President R. Albert Mohler, Jr. used his report to the 2026 Southern Baptist Convention Annual Meeting to point messengers to the health and faithfulness of the convention’s six seminaries, and Southern Seminary in particular, crediting the convention’s long commitment to owning and funding theological education. In his 33rd annual report as president of The Southern Baptist Theological Seminary, Mohler expressed gratitude for the faithful support of Southern Baptists and renewed Southern’s commitment to leading in training ministers for the churches.
Mohler told messengers that the unity among the six SBC seminary presidents is itself a sign of the convention’s theological recovery. He spoke of the peace, camaraderie, and shared purpose among the men who lead the schools, a marked contrast, he noted, to seasons in the convention’s past. He also marked the coming retirement of Daniel L. Akin, president of Southeastern Seminary and a former colleague at Southern, as a reminder that leaders are entrusted with their work only for a time.
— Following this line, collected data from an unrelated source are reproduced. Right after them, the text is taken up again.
Ga 8.435 3.644 11.145
O 3.647 3.108 11.233
O 4.719 8.839 11.232
Zn 10.733 9.79 11.207
O 6.612 3.897 11.343
Zn 0.395 4.377 11.323
Zn 3.47 5.023 11.252
O 7.178 10.283 11.312
Ga 5.396 2.446 11.362
Zn 8.923 6.951 11.693
O 3.1 0.18 11.901
O 9.628 4.936 11.876
O 1.69 5.727 12.036
O 4.907 6.117 11.959
O 1.147 8.737 11.993
O 9.794 0.235 12.083
O 0.743 2.646 12.141
O 9.389 8.606 12.642
O 8.579 2.553 12.831
Zn 6.437 5.272 12.785
Ga 10.256 1.759 12.911
N 5.432 1.502 12.992
Zn 4.739 7.858 12.982
Zn 7.753 9.609 13.035
Al 3.965 0.398 13.37
O 7.966 6.298 13.566
Zn 9.746 5.531 13.745
Zn 0.013 8.613 13.659
O 2.993 7.544 13.851
Zn 1.732 2.694 14.048
Al 2.05 6.06 13.989
O 6.323 8.351 14.1
O 2.709 4.415 14.198
O 0.268 6.663 14.282
O 0.164 1.441 14.433
O 3.232 1.59 14.391
Zn 4.911 2.725 14.352
O 4.207 9.935 14.354
Ga 8.099 3.151 14.533
O 6.497 4.129 14.455
O 7.249 10.62 14.643
O 9.806 3.906 14.748
O 1.234 9.695 14.76
Al 2.833 8.917 14.937
Al 7.573 7.362 14.956
Al 5.789 9.791 15.252
Al 0.386 0.087 15.5
O 9.051 7.889 15.817
O 7.931 1.931 15.906
Al 8.139 0.213 15.997
O 4.404 5.688 15.975
O 1.927 6.063 16.005
O 9.753 10.49 15.955
Al 3.022 4.435 16.053
Al 5.984 4.848 16.094
Al 0.301 6.747 16.122
O 4.686 3.248 16.179
O 1.45 3.32 16.201
Al 10.734 3.864 16.231
O 6.862 6.432 16.255
O 5.355 0.199 16.567
O 3.184 8.44 16.583
O 6.322 8.913 16.711
O 10.242 5.526 16.808
Al 9.765 9.014 16.944
O 0.987 0.576 16.994
O 7.498 4.204 17.02
O 0.381 8.266 17.049
Al 4.892 1.794 17.181
O 9.911 2.912 17.372
Al 3.499 6.482 17.36
Al 1.638 2.054 17.491
Al 8.017 2.569 17.635
Al 8.629 5.416 17.645
Al 6.425 7.476 17.803
Al 1.962 8.684 17.848
O 7.747 10.995 17.751
O 3.304 1.589 17.945
O 3.092 4.696 17.878
Al 6.08 10.248 17.98

O 0.384 1.446 18.124
O 1.895 3.579 18.084
O 6.403 3.997 18.251
O 1.954 9.44 18.268
O 4.216 2.498 18.506
O 3.418 7.335 18.46
O 10.078 9.144 18.572
Si 5.824 2.563 18.717
Si 0.938 2.661 19.014
Si 9.867 5.022 18.989
Si 8.524 9.279 19.012
O 0.428 6.044 19.313
Si 2.741 8.509 19.34
O 10.315 3.537 19.447
O 7.885 8.021 19.797
O 8.611 5.489 19.91
O 8.262 10.587 19.944
O 3.942 9.311 20.063
O 6.299 2.327 20.227
O 1.808 2.153 20.274
H 3.962 4.998 20.399
O 1.782 7.909 20.5
Si 0.656 6.786 20.74
Si 8.427 6.863 20.772
Si 7.203 1.203 20.964
O 9.896 7.4 21.232
Si 4.558 9.777 21.477
O 6.143 10.144 21.458
Si 2.347 1.832 21.748
O 3.743 1.039 21.841
O 1.035 5.708 21.895
O 7.459 6.627 22.034
O 8.053 1.96 22.121
O 1.173 0.969 22.471
O 4.299 8.583 22.536
O 2.643 3.166 22.623
O 9.683 4.112 22.641
O 7.002 4.218 22.938
Si 8.326 3.276 23.036
Si 0.18 5.153 23.16
Si 6.836 5.795 23.293
O 5.299 6.305 23.556
Si 4.937 7.882 23.841
O 10.174 6.364 23.969
O 6.391 8.533 24.055
Si 1.021 10.842 24.068
Si 2.314 3.392 24.192
O 1.203 4.546 24.245
O 10.133 10.718 24.437
O 1.91 9.587 24.522
O 8.585 2.789 24.567
O 7.686 5.983 24.669
O 1.646 2.059 24.818
O 8.884 8.26 25.046
O 7.558 10.526 25.013
O 3.601 3.746 25.086
Si 9.094 6.66 25.113
O 4.007 8.223 25.135
Si 8.893 1.335 25.192
Si 7.429 8.936 25.196
Si 2.85 9.174 25.77
Si 4.041 3.997 26.617
O 9.534 6.126 26.578
O 6.904 8.402 26.622
O 3.391 10.493 26.613
O 9.168 1.32 26.779
O 5.594 3.478 26.828
H 0.408 3.62 26.777
O 4.109 5.625 26.843
O 1.885 8.371 26.794
H 5.968 11.086 27.186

That health, Mohler explained, rests on a conviction Southern Baptists settled long ago. When the convention was formed in 1845, its messengers committed to a learned, faithful ministry trained within their own institutions rather than borrowed from elsewhere. Southern Seminary became the convention’s first answer to that need in 1859, joined over the following decades by Southwestern, New Orleans, Gateway, Southeastern, and Midwestern as the convention grew. With the Cooperative Program adopted in 1925, Southern Baptists chose not only to fund their seminaries but to govern them through trustees elected by the convention.
That decision, Mohler said, set Southern Baptists apart. While much of theological education elsewhere has drifted from its purpose and abandoned its confessional foundations, the SBC’s seminaries have remained accountable to the churches that own them. Southern Baptists, he said, did not want schools standing merely alongside the convention; they wanted seminaries that belong to it.
The true measure of Southern Seminary, Mohler said, is not its numbers but its faithfulness. The Lord has blessed the institution in an unprecedented way, and it remains committed to leading in theological education that serves the churches and keeps faithful Southern Baptists faithful until Christ returns.